The stories about John Colter inevitably attained astounding proportions in the countless retellings; according to some versions of the legend, there must have been times when the wholly fictitious Paul Bunyan and his ox Babe would have been hard pressed to equal what the mortal man Colter did single-handed. This was the result of every narrator adding little personal touches from his own knowledge.

An old time cowman might relate the legend of John Colter in some such manner as this: "Old Colter was a funny cuss. The reason was because of what happened when he got back from a trip he took by hisself once in the dead of winter the time he walked more than five hundred miles and only discovered Yellowstone Park, Wind River Valley, Jackson Hole and a few other places, when all he was supposed to be doin' was to look up a few Indians and tell 'em they was buildin' a fort on the Big Horn.

"Well, sir, there was one of them French fiancées or engaged men or whatever you call 'em, who was always a joshin' Colter about Colter's Hell. That was 'cause when Colter got back he told everyone about them geysers squirtin' hot water all over the landscape, and about the boilin' tar springs, and the flames jumpin' right outa the ground while the earth trembled and growled underneath, and how you could scald your foot just by breakin' through a piece of stuff that looked like stone. Of course, them old trappers used to spend a lot of time thinkin' up good stories, and so they figured that durin' all the months he was by hisself, Colter had got a mite looney, if he weren't just as crazy as a bedbug, anyway.

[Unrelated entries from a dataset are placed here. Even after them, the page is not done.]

| formula | case | method | lattice constant a [angstrom] | unit-cell edge length b [angstrom] | nearest-neighbor distance averaged over all atoms [angstrom] | height difference Δz between the highest and lowest atoms [angstrom] | distance from germanium to the closest atom in its first coordination shell [angstrom] | longest Ge bond length in the first coordination shell [angstrom] |
|---|---|---|---|---|---|---|---|---|
| Ge₂SSe | ultrathin sheet | GGA-PBEsol | 3.848 | 4.039 | 2.443 | 2.493 | 2.371 | 2.640 |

First-principles data

| Compound | Symmetry | Case | Method | Remark | Vacuum work function [eV] | experiment |
|---|---|---|---|---|---|---|
| ordered Ta₀.₂₅Nb₀.₇₅Ru | - | slab model of the (010) surface, thickness ≈ 12 Å, indices referred to the ordered cell, V substituted for the outermost Nb | PBEsol | - | 4.7 | - |
| ordered Ta₀.₅Nb₀.₅P (112̄0) | P6̄m2 | 6.6 Å thick layer | PBE | - | 4.1 | - |
| GeSiC (112̄0) | P3m1 | 9.9 Å thick layer | PBE | - | 4.2 | - |
| hcp Ru (101̄0) | - | 9.3 Å thick layer | r2SCAN | - | 4.7 | work function 4.6 eV (single crystal, (10-10) face, recommended from several methods) |
| ordered TaTe₁.₂₅S₀.₇₅ | - | atomically thin sheet | LDA | doubtful | 5.2 | - |
| TiSSe | - | atomically thin sheet | PBEsol | doubtful | 5.5 | - |
| MnP-type PtSi (010) | - | 7.3 Å thick layer | WC | - | 4.9 | PtSi (Pnma): work function 4.97 eV |
| NbPt2 | Immm | (010) surface, 7.9 Å film | PBEsol | - | 4.7 | - |
| marcasite-type RuSb₂ (010) | Pnnm | 10.0 Å thick layer | PBEsol | - | 4.7 | - |
| Fe3CoPdNi | Amm2 | (010) surface, 7.3 Å film | LDA | - | 4.6 | - |
| hexagonal MoP (112̄0) | - | 6.4 Å thick layer | PBEsol | - | 4.6 | - |
| CoAl₃ | - | slab model of the (111) surface, thickness: approx. 11 Å | PBE | - | 4.3 | - |
| WRh3 | P63/mmc | (0001) surface, 4.4 Å film | PBEsol | - | 5.1 | - |
| InSbTe3 | - | Cl substituting for Te (next to 3 In and 3 Sb) in a sheet, 1 in 12 | r2SCAN | - | 4.5 | - |
| Fe₂PCl | - | Si dopant on a P site in a sheet, x_Si = 11.1% | PBEsol | doubtful | 5.4 | - |
| ordered NiGe₀.₅Si₀.₅ (001) | P2₁ | 13.8 Å thick layer | PBE | - | 4.5 | - |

Calculated properties

formula & symmetry & measured & functional & result \\
\hline
Cu2Cr2B2O11 & C2/m & - & PBE & formation energy -1.58 eV per atom \\
cubic Rb₂HgNiF₆ & Fm3̄m, cubic & - & r²SCAN & density 5.73 g/cm³; energy above competing phases -6 meV/atom; cohesive energy 3.59 eV/atom \\
rhombohedral BiCuP₂Se₆ & R3̄, rhombohedral & BiCuP2Se6 (P-31c): band gap 1.2 eV (powder, 295 K, diffuse reflectance) & r2SCAN+rVV10 & calculated band gap 1.45 eV \\
monoclinic Gd₂MgIrO₆ & P2₁/c, monoclinic & - & r²SCAN & calculated least direct gap 0.12 eV \\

"But then some of them fellers had knowed Colter when he was with Lewis and Clark, and he just didn't have no reputation as a liar at all. Anyway, Colter he finally got so mad that he took some of his friends over to the Stinking Water and showed 'em a few geysers and such-like around where the river comes out of the canyon between Cedar Mountain and the Rattlesnake, just above where Cody is now. Naturally that shut up all them old trappers. They seen that Colter wasn't lyin', and so they began tellin' all the newcomers about Colter's Hell; and some a those fellers really worked at spinnin' yarns, so much so that Colter hisself hardly knowed he'd ever seen what they was talkin' about."

Burton Harris rescued the real John Colter the serious young Virginian who died at the age of 38 on a Missouri farm from the mass of fiction which has been woven about him. The sifting of the facts of Colter's life from the legend required analytical skill, a comprehensive knowledge of Western history, and personal experience of the country over which Colter made his epical journeys. Mr. Harris made a painstaking study of the various Lewis and Clark journals, added many new findings, and has been able to use for the first time the recently discovered maps drawn in 1808 and 1810 by William Clark, which settle many points of route previously in controversy.

The reality is no less fascinating than the legend a story exciting enough to appeal to anyone stirred by the authentic adventures of a man who helped open the American frontier.